What customers want from their apps
During the breakfast event, Okta CEO Todd McKinnon and Diya held a round-table discussion with the executives in attendance, Atlassian President Jay Simons, Splunk CTO Tim Tully, and Snowflake Vice President, Product Christian Kleinerman. They spoke about what they see happening in the marketplace and what customers have said they want from vendors.
Collaboration tools continue to see a lot of growth in the Okta Businesses@Work report, but now it appears to be slowing down, with the suggestion being that we’re now quite saturated in the market. There are so many different apps to choose from, whether you want a simple chat tool to a video conferencing app.
Chris Miller, the vice president of security from Capital Group, providing a customer voice in the room, explained that we’re also seeing a change in how apps get deployed. No longer is IT solely in charge of selecting the one collaboration app everyone gets to use; increasingly, deployment is driven by business needs and what each business group wants. For example, a company’s development team might use Slack, while another uses Symphony, and then Jabber handles cross-group collaboration communication.
IT is now being tasked with adapting to handling this sort of “bring your own apps” situation by ensuring that each app and the data it touches is secure. One way this can be done is by providing guidance on what apps are allowed or not. For example, IT could say if the app lacks modern authentication integrations for identity management, the app isn’t allowed. This is a concept we’ve been talking about for years, so now it’s interesting to hear more anecdotes about this happening out in the world.
Regarding the mega vendors, Todd spoke about how while they’ll continue to dominate the EUC and elsewhere, smaller vendors can still find their niche as they can fit apps on top of the bigger apps. Customers are increasingly looking for best of breed apps, rather than just getting everything they need from a single vendor. This is where smaller vendors can stand out, by showing how their apps solve a customer’s very specific problem.
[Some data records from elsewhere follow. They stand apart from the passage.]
Properties predicted by machine learning for real and hypothetical materials:

Crystal & Space group & Case & Theory & Remark & Result \\
\hline
monoclinic CuH$_{16}$C$_{6}$Br$_{4}$N$_{2}$F$_{6}$ & C2 & - & ML-r2SCAN+rVV10 & - & estimated energy gap 1.1 eV \\
HfSe$_{3}$(001) (P2$_{1}$/m) deposited on Mg$_{2}$NF(001) (I4$_{1}$/amd) & - & - & ML-r2SCAN+rVV10 with HSE06 band edges & - & ΔE$_{v}$ (film relative to the substrate) 0.1 eV \\
junction between β-AlGaO$_{3}$ and β-(Al$_{x}$Ga$_{1-x}$)$_{2}$O$_{3}$ (x = 0.375) (substrate: β-In$_{0.25}$Ga$_{1.75}$O$_{3}$(001)) & - & - & an ML model of a dielectric-dependent hybrid + spin-orbit coupling & this method failed a lab check & ΔE$_{c}$ (second layer relative to the first layer) -0.3 eV \\
orthorhombic Cs$_{2}$Al$_{2}$O$_{3}$(O$_{2}$) & Cmcm & - & ML-r2SCAN+rVV10 & - & effective mass of electrons 1.6 m0 \\
cubic FeNi$_{3}$ (111) & Pm$\bar{3}$m & - & an ML model of the study of adsorption in HSE06+D4 (starting from r2SCAN's structures) & - & ΔE$_{ads}$(H$_{2}$O) at the HSE06-D4 level -0.6 eV \\
orthorhombic Li$_{3}$P$_{7}$ & P2$_{1}$2$_{1}$2$_{1}$ & O$_\text{P}$, optimal growth conditions for forming the defect & ML-r2SCAN with HSE06 band edges & further charges may be stable & energy of defect formation with the Fermi level at the gap centre 2.4 eV \\
tetragonal LaUO$_{2}$I$_{2}$ & P4mm & - & ML-r2SCAN+rVV10 & - & E$_{form}$ -2.8 eV atom⁻¹ \\
amorphous Zn51Ti20Nb17Ta12 oxide & - & - & ML-r2SCAN+rVV10 & a learned potential made the glass & energy of formation ΔE$_{f}$ -2.5 eV atom⁻¹ \\
cubic TaCo$_{4}$Zn & F$\bar{4}$3m & - & ML-r2SCAN & - & E$_{form}$ -0.1 eV atom⁻¹ \\
rhombohedral HfCd$_{2}$Ga$_{9}$ & R$\bar{3}$m & - & ML-r2SCAN & - & modulus of rigidity (G) 17 GPa \\
Nb3Pb on H-terminated diamond(001) & - & - & ML-r2SCAN & - & γ$_{int}$ 1.3 J/m^2 \\
orthorhombic Ca$_{4}$Ga$_{6}$Cu$_{4}$P$_{3}$Pd$_{3}$ & Imm2 & - & ML-r2SCAN & - & modulus of rigidity (G) 41 GPa \\
monoclinic CuFeGaGeO$_{6}$ & Cm & - & ML-r2SCAN+U & - & K$_{0}$ 167 GPa \\
Pnma PtSi(011) on Pnma Sr3GeO(010), fit 3 & - & - & ML-r2SCAN+rVV10 with HSE06 band edges & this method failed a lab check & barrier height Φ$_{Bn}$ 0.9 eV \\
monoclinic CsGaC$_{9}$Te$_{2}$ (100) & P2/m & - & ML-r2SCAN & - & WF 3.5 eV \\
rock-salt YO & - & - & ML-r2SCAN & - & modulus of rigidity (G) 79 GPa \\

Estimates, from a fitted model

ML-estimated Debye temperature Θ_D [kelvin]:
Lu$_{4}$InPd: 190
NaNb$_{4}$Cu$_{3}$O$_{12}$: 480
Lu$_{0.75}$Sc$_{0.25}$FeO$_{3}$: 480
LuMg$_{3}$F$_{9}$: 490
GdCu0.4In1.6: 230
EuI$_{3}$: 120
RbLiZrTe3: 160
CMo$_{6}$Rh$_{6}$: 440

Q: What does ML-r2SCAN+rVV10 with HSE06 band edges give for Cr(110) on Si2N2O(110) (sinoite structure)?
A: The barrier height ΦBn is 3.76 eV.

Q: What does ML-r2SCAN+rVV10 with HSE06 band edges give for the NaF(110) (rock salt structure)/Sn(100) interface?
A: The barrier height ΦBn is 3.46 eV.

Task: estimate the ML-r2SCAN+rVV10 with HSE06 band edges result for K(110) on ZnF2(110) (rutile structure).
Answer: barrier height ΦBn 0.22 eV

Q: What does ML-r2SCAN+rVV10 with HSE06 band edges give for Tl(0001) on CaWO4(001) (scheelite structure)?
A: The barrier height ΦBn is 0.81 eV.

With apps becoming more API based, customers are now more easily able to swap out vendors for another if the app they currently use doesn’t perfectly solve their business needs.
We’re seeing a huge demand from customers for data apps because they don’t want to fall behind their competitors. At the same time, customers are worried about the security and compliance of the apps. No one wants to be named in the next data breach. Cloud vendors also now must worry about this, too. In the past, vendors offloaded data security to customers since their apps were on prem, but the opposite is now true for SaaS.
Lastly, zero trust came up multiple times whenever anyone mentioned securing apps. Chris spoke about how the best of breed approach includes security apps. Customers are looking for stronger validation of employee identities and the devices they use before being able to access company data.
The above is what I found the most interesting and relevant to our slice of EUC, but there’s plenty more in Okta’s 2020 Businesses@Work report for those interested. If you’re curious about how apps did last year, check out Jack’s dive into the 2019 Businesses@Work report.
Okta Oktane is coming up in just a few short months, so we’ll be curious to see what they announce there. At the 2019 event, Okta was working on adding more contextual data into access decisions, a topic which came up during the event this week.